The settlement agreement contains a non-variation clause (indeed there would appear to be more than one non-variation clause in the agreement), which clause is itself entrenched against any waiver not in writing, and signed by both parties. (See clause 6 of HMK1). The abovementioned non-variation/non-waiver clause provides that the written agreement between the parties could not be altered, varied, deleted or cancelled and "no waiver, whether specifically, implicitly or by conduct shall be effective unless reduced to writing and signed by both parties, and further prohibits any variation or waiver of any rights unless reduced to writing and signed by the parties". It is important also to note that clause 6 further records:-
"It is recorded that there exists no collateral and or other agreements, and that this is the sole agreement entered into by and between the parties".

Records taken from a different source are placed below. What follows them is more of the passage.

Si 6.589 2.542 7.355
Si 2.862 5.715 7.355
Si -0.866 8.888 7.355
Si 8.264 12.061 7.355
Si 2.254 0.294 7.843
O 9.266 0.518 7.774
Si 11.383 3.467 7.843
O 5.539 3.691 7.774
Si 7.656 6.64 7.843
O 1.812 6.864 7.774
Si 3.929 9.813 7.843
O 10.942 10.037 7.774
O 0 2.816 7.898
O 9.129 5.989 7.898
O 5.402 9.162 7.898
O 1.675 12.335 7.898
Si 5.232 0.017 8.345
O 2.383 1.84 8.29
Si 1.505 3.19 8.345
O 11.512 5.013 8.29
Si 10.634 6.363 8.345
O 7.785 8.186 8.29
Si 6.907 9.536 8.345
O 4.058 11.358 8.29
O 7.806 2.577 8.414
O 4.078 5.75 8.414
O 0.351 8.923 8.414
O 9.48 12.096 8.414
Si 9.108 1.722 8.849
Si 10.78 11.239 8.848
O 10.409 2.677 8.863
Si 5.376 4.892 8.858
O 6.679 5.848 8.864
Si 1.643 8.064 8.851
O 2.954 9.012 8.867
O -0.773 12.192 8.865
O 5.272 0.633 9.836
O 1.551 3.841 9.817
O 10.665 7.018 9.817
O 6.916 10.121 9.853
O 1.371 7.504 10.339
O 10.569 10.672 10.344
O 8.945 1.157 10.354
O 5.195 4.315 10.357
O 0.145 2.127 11.204
O 9.204 5.355 11.211
Si 4.637 0.366 11.291
Si 0.899 3.559 11.258
Si 10.011 6.757 11.261
Si 6.309 9.917 11.334
O 1.832 11.625 11.277
O 5.509 8.521 11.429
O 3.595 1.552 11.629
O -0.151 4.732 11.608
O 9.003 7.963 11.63
O 5.327 11.162 11.655
Si 9.458 1.396 11.871
Si 5.676 4.51 11.895
O 3.394 6.97 11.896
Si 1.929 7.629 11.852
Si -1.741 10.861 11.856
O -0.275 10.213 12.006
O 10.921 0.765 12.118
O 7.16 3.91 12.115
O 9.572 2.962 12.242
O 5.767 6.065 12.308
O 2.073 9.177 12.313
O -1.608 12.419 12.259
O 5.804 0.411 12.415
Si 12.476 1.11 12.357
O 2.061 3.574 12.381
Si 8.698 4.317 12.354
O 11.178 6.744 12.378
Si 4.862 7.405 12.424
O 7.505 9.964 12.429
Si 1.257 10.568 12.366
Si -0.375 5.862 12.748
O 8.407 0.642 12.84
Si 3.37 2.698 12.753
O 4.651 3.679 12.836
O 0.913 6.835 12.834
Si 8.828 9.094 12.773
O 10.092 10.094 12.841
Si 5.113 12.31 12.768
O -0.154 1.811 13.813
O 8.905 5.018 13.814
O 1.4 11.283 13.823
O 4.704 7.91 13.932
H 0.754 1.782 14.148
O 3.004 1.987 14.175

Relaxed structures: In2B2PAs3

Biaxial strain was applied to In2B2PAs3 in the (010) plane. Positive strain is tensile. Indices refer to the conventional cell of the ordered crystal (Cm). The atoms and the rest of the lattice relaxed, so that the only stress is the imposed one.

In2B2PAs3 (Cm), relaxed in r2SCAN (VASP):
{"group": "Cm", "cell": {"a": 13.729, "b": 3.756, "c": 6.755, "beta": 115.21}, "sites": [["As", "2a", 0.0209, 0, 0.7403], ["As", "2a", 0.2477, 0.5, 0.0494], ["As", "2a", 0.2514, 0, 0.623], ["B", "2a", 0.0667, 0.5, 0.9185], ["B", "2a", 0.3119, 0, 0.9603], ["In", "2a", 0.0494, 0, 0.3796], ["In", "2a", 0.3215, 0.5, 0.4743], ["P", "2a", 0.4804, 0, 0.1045]]}

In2B2PAs3 (Cm), relaxed in PBEsol (VASP):
{"group": "Cm", "cell": {"a": 13.552, "b": 3.735, "c": 6.737, "beta": 114.78}, "sites": [["As", "2a", 0.2489, 0.5, 0.3777], ["As", "2a", 0.2523, 0, 0.9535], ["As", "2a", 0.4782, 0.5, 0.2535], ["B", "2a", 0.1881, 0.5, 0.0404], ["B", "2a", 0.4321, 0, 0.0785], ["In", "2a", 0.1777, 0, 0.5295], ["In", "2a", 0.4526, 0.5, 0.6203], ["P", "2a", 0.02, 0.5, 0.8964]]}

In2B2PAs3 (Cm), relaxed in GAM (VASP):
{"group": "Cm", "cell": {"a": 13.833, "b": 3.795, "c": 6.837, "beta": 115.25}, "sites": [["As", "2a", 0.0222, 0, 0.7445], ["As", "2a", 0.2481, 0.5, 0.0478], ["As", "2a", 0.2513, 0, 0.6245], ["B", "2a", 0.0666, 0.5, 0.9198], ["B", "2a", 0.3127, 0, 0.96], ["In", "2a", 0.0475, 0, 0.3753], ["In", "2a", 0.3218, 0.5, 0.4766], ["P", "2a", 0.4799, 0, 0.1014]]}

In2B2PAs3 (Cm), -1.5% biaxial strain in the (010) plane, relaxed in r2SCAN (VASP):
{"group": "Cm", "cell": {"a": 13.524, "b": 3.797, "c": 6.653, "beta": 115.21}, "sites": [["As", "2a", 0.2484, 0.5, 0.38], ["As", "2a", 0.2524, 0, 0.9537], ["As", "2a", 0.4788, 0.5, 0.2549], ["B", "2a", 0.1877, 0.5, 0.0405], ["B", "2a", 0.4318, 0, 0.0794], ["In", "2a", 0.1792, 0, 0.527], ["In", "2a", 0.4525, 0.5, 0.6211], ["P", "2a", 0.019, 0.5, 0.8934]]}

In2B2PAs3 (Cm), -1.5% biaxial strain in the (010) plane, relaxed in PBEsol (VASP):
{"group": "Cm", "cell": {"a": 13.349, "b": 3.785, "c": 6.636, "beta": 114.78}, "sites": [["As", "2a", 0.0224, 0, 0.7524], ["As", "2a", 0.2478, 0.5, 0.0428], ["As", "2a", 0.2513, 0, 0.619], ["B", "2a", 0.0692, 0.5, 0.9236], ["B", "2a", 0.3119, 0, 0.9586], ["In", "2a", 0.0452, 0, 0.3787], ["In", "2a", 0.3217, 0.5, 0.4691], ["P", "2a", 0.4804, 0, 0.1059]]}

In2B2PAs3 (Cm), -1.5% biaxial strain in the (010) plane, relaxed in GAM (VASP):
{"group": "Cm", "cell": {"a": 13.626, "b": 3.83, "c": 6.735, "beta": 115.25}, "sites": [["As", "2a", 0.023, 0, 0.7488], ["As", "2a", 0.2477, 0.5, 0.0453], ["As", "2a", 0.2514, 0, 0.6215], ["B", "2a", 0.068, 0.5, 0.9219], ["B", "2a", 0.3125, 0, 0.9592], ["In", "2a", 0.0458, 0, 0.3744], ["In", "2a", 0.3215, 0.5, 0.4756], ["P", "2a", 0.4801, 0, 0.1033]]}

In2B2PAs3 (Cm), -0.75% biaxial strain in the (010) plane, relaxed in r2SCAN (VASP):
{"group": "Cm", "cell": {"a": 13.627, "b": 3.775, "c": 6.704, "beta": 115.21}, "sites": [["As", "2a", 0.0211, 0, 0.7425], ["As", "2a", 0.2476, 0.5, 0.048], ["As", "2a", 0.2515, 0, 0.6215], ["B", "2a", 0.0674, 0.5, 0.9195], ["B", "2a", 0.312, 0, 0.96], ["In", "2a", 0.0485, 0, 0.3792], ["In", "2a", 0.3212, 0.5, 0.4738], ["P", "2a", 0.4806, 0, 0.1055]]}

In2B2PAs3 (Cm), -0.75% biaxial strain in the (010) plane, relaxed in PBEsol (VASP):
{"group": "Cm", "cell": {"a": 13.451, "b": 3.757, "c": 6.686, "beta": 114.78}, "sites": [["As", "2a", 0.0219, 0, 0.749], ["As", "2a", 0.2477, 0.5, 0.0447], ["As", "2a", 0.2512, 0, 0.6208], ["B", "2a", 0.0686, 0.5, 0.9224], ["B", "2a", 0.312, 0, 0.9591], ["In", "2a", 0.0464, 0, 0.3794], ["In", "2a", 0.3219, 0.5, 0.4697], ["P", "2a", 0.4803, 0, 0.1048]]}

In2B2PAs3 (Cm), -0.75% biaxial strain in the (010) plane, relaxed in GAM (VASP):
{"group": "Cm", "cell": {"a": 13.729, "b": 3.811, "c": 6.786, "beta": 115.25}, "sites": [["As", "2a", 0.2487, 0.5, 0.3769], ["As", "2a", 0.2521, 0, 0.9533], ["As", "2a", 0.4775, 0.5, 0.2535], ["B", "2a", 0.1874, 0.5, 0.0404], ["B", "2a", 0.4327, 0, 0.0792], ["In", "2a", 0.1784, 0, 0.5239], ["In", "2a", 0.4533, 0.5, 0.6251], ["P", "2a", 0.0199, 0.5, 0.8977]]}

In2B2PAs3 (Cm), +0.75% biaxial strain in the (010) plane, relaxed in r2SCAN (VASP):
{"group": "Cm", "cell": {"a": 13.833, "b": 3.739, "c": 6.805, "beta": 115.21}, "sites": [["As", "2a", 0.0208, 0, 0.7384], ["As", "2a", 0.2478, 0.5, 0.0506], ["As", "2a", 0.2514, 0, 0.6242], ["B", "2a", 0.066, 0.5, 0.9174], ["B", "2a", 0.3118, 0, 0.9607], ["In", "2a", 0.0502, 0, 0.3801], ["In", "2a", 0.3218, 0.5, 0.4749], ["P", "2a", 0.4803, 0, 0.1037]]}

In2B2PAs3 (Cm), +0.75% biaxial strain in the (010) plane, relaxed in PBEsol (VASP):
{"group": "Cm", "cell": {"a": 13.654, "b": 3.717, "c": 6.787, "beta": 114.78}, "sites": [["As", "2a", 0.0216, 0, 0.7442], ["As", "2a", 0.2477, 0.5, 0.0479], ["As", "2a", 0.251, 0, 0.6238], ["B", "2a", 0.0673, 0.5, 0.9204], ["B", "2a", 0.3118, 0, 0.9601], ["In", "2a", 0.0482, 0, 0.3799], ["In", "2a", 0.3225, 0.5, 0.4713], ["P", "2a", 0.4798, 0, 0.1025]]}

In2B2PAs3 (Cm), +0.75% biaxial strain in the (010) plane, relaxed in GAM (VASP):
{"group": "Cm", "cell": {"a": 13.937, "b": 3.78, "c": 6.888, "beta": 115.25}, "sites": [["As", "2a", 0.2488, 0.5, 0.3741], ["As", "2a", 0.2517, 0, 0.9511], ["As", "2a", 0.4781, 0.5, 0.2572], ["B", "2a", 0.1872, 0.5, 0.0397], ["B", "2a", 0.4343, 0, 0.0812], ["In", "2a", 0.1781, 0, 0.5228], ["In", "2a", 0.4518, 0.5, 0.6244], ["P", "2a", 0.0201, 0.5, 0.8994]]}

In2B2PAs3 (Cm), +1.5% biaxial strain in the (010) plane, relaxed in r2SCAN (VASP):
{"group": "Cm", "cell": {"a": 13.936, "b": 3.724, "c": 6.856, "beta": 115.21}, "sites": [["As", "2a", 0.0206, 0, 0.7367], ["As", "2a", 0.248, 0.5, 0.0516], ["As", "2a", 0.2514, 0, 0.6255], ["B", "2a", 0.0651, 0.5, 0.9163], ["B", "2a", 0.3117, 0, 0.961], ["In", "2a", 0.051, 0, 0.3805], ["In", "2a", 0.322, 0.5, 0.4754], ["P", "2a", 0.4802, 0, 0.103]]}

In2B2PAs3 (Cm), +1.5% biaxial strain in the (010) plane, relaxed in PBEsol (VASP):
{"group": "Cm", "cell": {"a": 13.756, "b": 3.699, "c": 6.838, "beta": 114.78}, "sites": [["As", "2a", 0.0214, 0, 0.7422], ["As", "2a", 0.2478, 0.5, 0.0491], ["As", "2a", 0.2509, 0, 0.6252], ["B", "2a", 0.0666, 0.5, 0.9193], ["B", "2a", 0.3118, 0, 0.9605], ["In", "2a", 0.049, 0, 0.3802], ["In", "2a", 0.3227, 0.5, 0.4719], ["P", "2a", 0.4797, 0, 0.1016]]}

In2B2PAs3 (Cm), +1.5% biaxial strain in the (010) plane, relaxed in GAM (VASP):
{"group": "Cm", "cell": {"a": 14.041, "b": 3.766, "c": 6.94, "beta": 115.25}, "sites": [["As", "2a", 0.2488, 0.5, 0.3728], ["As", "2a", 0.2513, 0, 0.9504], ["As", "2a", 0.4784, 0.5, 0.2587], ["B", "2a", 0.187, 0.5, 0.0393], ["B", "2a", 0.4352, 0, 0.0823], ["In", "2a", 0.178, 0, 0.5225], ["In", "2a", 0.4511, 0.5, 0.624], ["P", "2a", 0.0202, 0.5, 0.9001]]}

In2B2PAs3 (Cm), +1.5% biaxial strain in the (010) plane, other dimensions held, relaxed in r2SCAN (VASP):
{"group": "Cm", "cell": {"a": 13.936, "b": 3.756, "c": 6.856, "beta": 115.21}, "sites": [["As", "2a", 0.0205, 0, 0.7372], ["As", "2a", 0.248, 0.5, 0.0512], ["As", "2a", 0.2515, 0, 0.6248], ["B", "2a", 0.0654, 0.5, 0.9165], ["B", "2a", 0.3119, 0, 0.9607], ["In", "2a", 0.0506, 0, 0.3802], ["In", "2a", 0.3216, 0.5, 0.4758], ["P", "2a", 0.4805, 0, 0.1037]]}

In2B2PAs3 (Cm), +1.5% biaxial strain in the (010) plane, other dimensions held, relaxed in PBEsol (VASP):
{"group": "Cm", "cell": {"a": 13.756, "b": 3.735, "c": 6.838, "beta": 114.78}, "sites": [["As", "2a", 0.2488, 0.5, 0.3754], ["As", "2a", 0.2522, 0, 0.9513], ["As", "2a", 0.4786, 0.5, 0.2573], ["B", "2a", 0.1881, 0.5, 0.0398], ["B", "2a", 0.4333, 0, 0.0807], ["In", "2a", 0.1776, 0, 0.5275], ["In", "2a", 0.4513, 0.5, 0.6203], ["P", "2a", 0.02, 0.5, 0.8978]]}

In2B2PAs3 (Cm), +1.5% biaxial strain in the (010) plane, other dimensions held, relaxed in GAM (VASP):
{"group": "Cm", "cell": {"a": 14.041, "b": 3.795, "c": 6.94, "beta": 115.25}, "sites": [["As", "2a", 0.0216, 0, 0.7417], ["As", "2a", 0.2486, 0.5, 0.0494], ["As", "2a", 0.2514, 0, 0.6267], ["B", "2a", 0.0649, 0.5, 0.9179], ["B", "2a", 0.3131, 0, 0.9604], ["In", "2a", 0.0487, 0, 0.3755], ["In", "2a", 0.3218, 0.5, 0.478], ["P", "2a", 0.48, 0, 0.1003]]}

In addition to the abovementioned non-variation and non-waiver clause (clause 6), the settlement agreement also contains other clauses which prohibit any variation or waiver of any rights unless reduced to writing and signed by the parties. (See clauses 7.9 and 10 of HMK1).
The crux of the applicant's claim which deals with the issue of payment is contained in clause 3 of the settlement agreement, which clause provides for payment to the applicant by the respondent as follows in respect of and in settlement of the agreement dated 12 January 2005;-
1. R60 000 which was payable to the applicant by the respondents in three instalments of R20 000 each. (Clause 3.1 of HMK1).
2. An amount of 35 per cent of the debtors are Mega Super Cement, which debts of which debtors were stated as amounting to R3.8 million (clause 3.2 of HMK1). The real nub of the disputes relates to clause 3.2, the relevant portions are which I shall record as follows:-
"An amount of 35 per cent of the debtors of Mega reflected in the report of Hubner Commercial and Financial Accountants, and the schedule (annexure "V"), the aggregate of which outstanding debtors amounts to R3,8 million, and which shall be payable upon
1. Recovery, payment compromise or reduction of the claims against the aforesaid debtors of Mega, from its previous owner Mr Frans Petrus Stafelberg, whether by way of settlement as a result of litigation, arbitration or otherwise, as and when such individual claims against the debtors become settled or abandoned or "written off' by Shepherd and or Mega".
Clause 3.2.2 of the agreement provides that the applicant shall assist the respondents in resolving the dispute between the respondents and Stafelberg in respect of the Mega debtors. The respondents paid the sum of R60 000 to the applicant in accordance with clause 3.1 of the settlement agreement.
A settlement agreement settling the debt as between Mega Super Cement CC and Frans Petrus Stafelberg was concluded between those parties in December 2005. It records the settlement amount as being R2 750 000 (i.e. considerably less than the figure of R3,8 million recorded in clause 3.2 of the main agreement upon which the applicant relies). The agreement between Stafelberg and Mega Super Cement similarly contains non-variation clauses.
The respondents performed in terms of the settlement agreement, albeit partially, and by 31 January 2005 had paid an amount of R458 000 to the applicant in terms of this agreement. The nub of the dispute really turns on two issues. The first is that clause 3.2 in HMK1 refers to an annexure B, which was not in fact annexed to the document that the parties signed. The second is that there was an oral agreement between the parties to vary the written agreement of settlement, and to settle overall for an amount of R300 000.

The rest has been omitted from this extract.